The combination of perfect weather and a raised garden bed filled with well composted horse and chicken shit has given us a glut of jalapeños. We only put in two plants, which usually gives us barely enough to make some salsa. This year we have jalapeños coming outa our asses (literally and figuratively).
So, any ideas? Roast some and put in olive oil?
Also, tonight I stuffed a bunch but I’m having second thoughts. I halved, de-seeded and filled with goat cheese, minced Irish bacon*, minced garlic, fresh basil and parsley. I topped them with panko crumbs and put them in the refrigerator. It was a totally made up what-I-had-on-hand kinda thing.
How would you cook them? I’m worried that I don’t have enough there to hold the cheese together. :(. Try to bake? Grill?
*Irish bacon was a gift, from an upscale butcher shop along with English bangers (already eaten) and chicken chorizo. It looks and cooks kinda like Canadian bacon.
Well, among a million possibilities, one is to wait for some of them to turn red and make hot sauce out of them. You can also dry them at this point. And they freeze okay, provided you use them in something that gets cooked.
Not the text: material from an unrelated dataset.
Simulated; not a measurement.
{"formula": "ZrB2", "space_group": "P6/mmm", "property": "the elastic constants, and the bulk, shear and Young's moduli", "method": {"name": "small strains, starting from the crystal as relaxed in LAK", "program": "VASP 6.6.1", "run_in": "LAK", "as_run": ["VASP strained the relaxed crystal, in LAK."], "in_general": "The cell is strained slightly along each independent direction, its atoms are relaxed, and the elastic constants are read from the stresses, in the ground state's own method and magnetic order. The moduli are Hill's means for a dense polycrystal at 0 K. They say how a perfect crystal gives at first, and nothing of when it yields or breaks. Our DFT code, VASP or ABINIT gives the forces and stresses, and our own scripts fit the constants to them. Outside our DFT code they also relax the atoms, and they correct VASP's stress for its cutoff."}, "notes": ["VASP strained the relaxed crystal, in LAK."], "structure": {"cell": {"a": 3.184, "c": 3.576}, "sites": [["Zr", "1a", 0, 0, 0], ["B", "2d", "1/3", "2/3", 0.5]], "relaxed_in": "LAK", "starting_structure": "a measured one from the Crystallography Open Database"}, "values": {"bulk_modulus_in_GPa": 241, "shear_modulus_in_GPa": 242, "Young's_modulus_in_GPa": 543}, "notes_on_the_results": {"notes": ["Elastic constants in GPa (atoms relaxed under strains of about 2%, x along a and y in the plane of a and b): C₁₁ = 581, C₁₂ = 50.7, C₁₃ = 115, C₃₃ = 446, C₄₄ = 258.", "A polycrystal, by Hill's mean: bulk modulus 241 GPa, shear modulus 242 GPa, Young's modulus 543 GPa, Poisson's ratio 0.12."]}, "run_times": {"this_calculation": ["The learned potential PET-OMat, finite-difference Hessian to precondition DFT's relaxation, 4 runs (3 atoms): 1 to 12 s each on 4 vCPUs (AMD EPYC), summing to 24 s.", "VASP, LAK relaxation in a fixed cell for the elastic constants, 4 runs (3 atoms, 11,109 k-points): from 49 s (1 step) to 7.4 min (3 steps) on 16 vCPUs, summing to 16 min.", "Together these used 4.4 vCPU-hours."]}}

You could slice rings and freeze them or pickle them. You can make poppers and freeze them. You can make jalapeno hot sauce. You can make jalapeno ice cream. You can jalapeno liqueur. You can dry them. You can smoke them (no, not like that). You can make pepper spray.
Pickled red onions with jalapenos are a great addition to sandwiches, tacos, omelettes, salads or just about anything you want to add some crunchy spicy veggies to.
Also, pickled carrot slices, cauliflower florets and jalapeno slices are an awesome snack! There are few tasty treats easier to make than pickled veggies.
Peppers in general freeze really well. If you remove the stem you can either 1/2 them lengthwise of slice them into rounds, then pick out the seeds (for some reason the seeds never seem to freeze well for me), but you can leave the pith if you want to keep the heat.
I freeze them on a tray before bagging them and I’ve defrosted peppers done this way that are 6 months old and when thawed they actually retained a good bit of crunch.
Oh, another possibility. When you have the grill going, roast a whole mess of them, peel them and seed them, and freeze the roasted peppers to use in your stews to give them a spicy and smoky pepper or when you want to make a chili verde type dish.